Question

A source emitting sound of frequency $90\text{Hz}$ is placed in front of a wall at a distance $3\text{m}$ from it. A detector is also placed in front of the wall at the same distance from it as shown in the figure. Find the minimum distance between the source and the detector for which the detector detects a maximum of sound.

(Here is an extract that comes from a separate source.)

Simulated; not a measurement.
{"formula": "Cs(NH3)OH", "space_group": "P2_1/c", "property": "Bader charges", "method": {"name": "r²SCAN+rVV10, with Bader's analysis of the density", "program": "our DFT code", "known_error": "In our tests on over 100 crystals, our DFT code's and VASP's mean charges of an element differed by 0.01 e in the median, and by about 0.3 e at most, in perchlorates, where our DFT code's match a calculation with all the electrons."}, "notes": ["Sites are numbered by element in the order of the structure's list, and are given only where an element's atoms differ by 0.05 e or more.", "A Bader charge is not an oxidation state: in a salt it's usually smaller, and in an alloy it also counts how the atoms share the space.", "Our own script averages the atoms' charges, and gives any maximum of the density on a bond between two like atoms of a non-metal or metalloid to those atoms.", "The remaining notes are on the crystal's structure and ground state.", "The gap in r²SCAN+rVV10 is typically 20 to 30% too narrow, by our tests."], "structure": {"cell": {"a": 4.357, "b": 18.19, "c": 7.945, "beta": 90.07}, "sites": [["Cs", "4e", 0.241, 0.2162, 0.4367], ["Cs", "4e", 0.247, 0.0639, 0.8338], ["O", "4e", 0.2819, 0.0492, 0.2339], ["O", "4e", 0.2728, 0.6962, 0.7447], ["N", "4e", 0.2193, 0.6553, 0.3897], ["N", "4e", 0.245, 0.5707, 0.0065], ["H", "4e", 0.0532, 0.5624, 0.0789], ["H", "4e", 0.1316, 0.0852, 0.197], ["H", "4e", 0.2508, 0.7064, 0.3354], ["H", "4e", 0.2521, 0.6634, 0.5172], ["H", "4e", 0.256, 0.5269, 0.9254], ["H", "4e", 0.2587, 0.6585, 0.8308], ["H", "4e", 0.3876, 0.6205, 0.3462], ["H", "4e", 0.426, 0.5658, 0.0897]], "relaxed_in": "r²SCAN+rVV10", "starting_structure": "a calculated one from the Materials Project"}, "values": {"mean_charges_e": {"Cs": 0.86, "O": -1.35, "N": -1.3, "H": 0.45}, "charges_of_unlike_sites_e": {"H1": 0.4, "H2": 0.54, "H3": 0.43, "H4": 0.43, "H5": 0.41, "H6": 0.53, "H7": 0.41, "H8": 0.44}, "mean_basin_volumes_Å3": {"Cs": 33.7, "O": 17.4, "N": 17.0, "H": 2.6}}, "ground_state": {"method": "r²SCAN+rVV10", "program": "our DFT code", "energy_above_hull_meV_per_atom": 0, "magnetic_order": "none"}, "run_times": {"this_property": ["Our DFT code, r²SCAN+rVV10 single point with Bader charges (56 atoms, 72 k-points): 28 s on 16 vCPUs (AMD EPYC)."]}}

Speed of sound in air = $360{\text{ms}}^{-1}$.

• A. $2\text{m}$
• B. $4\text{m}$
• C. $6\text{m}$
• D. $8\text{m}$

Answer 1

The correct option is D $8\text{m}$


For obtaining maxima, the sound waves from the source and the reflector should interfere constructively at $\text{D}$.
Condition for constructive interference,
Path difference $\Delta l=n\lambda$ , where $n=1,2,3,\mathrm{4....}$

Let $x$ be the minimum seperation between source and detector, for which two sound waves interfere constructively.
Since the wave undergoes phase reversal (of $\pi$) upon reflection, (equivalent to path difference $\lambda /2$)
thus, the first maxima corresponds to path difference,
$\Delta l=\frac{\lambda }{2}$
From the given figure,

$\{2\times {\left[\right(3{)}^2+\frac{x^2}{4}]}^{1/2}-x\}=\frac{\lambda }{2}..........\left(1\right)$

From the data given in the question,

$\lambda =\frac{v}{f}=\frac{360}{90}=4\text{m}..........\left(2\right)$
Substituting $\left(2\right)$ in $\left(1\right)$, we get

${[36+x^2]}^{1/2}-x=2\Rightarrow [36+x^2]=(x+2{)}^2$

$\Rightarrow 36+x^2=x^2+4+4x$
$\Rightarrow 4x=32\Rightarrow x=8\text{m}$

Thus, option (d) is the correct answer.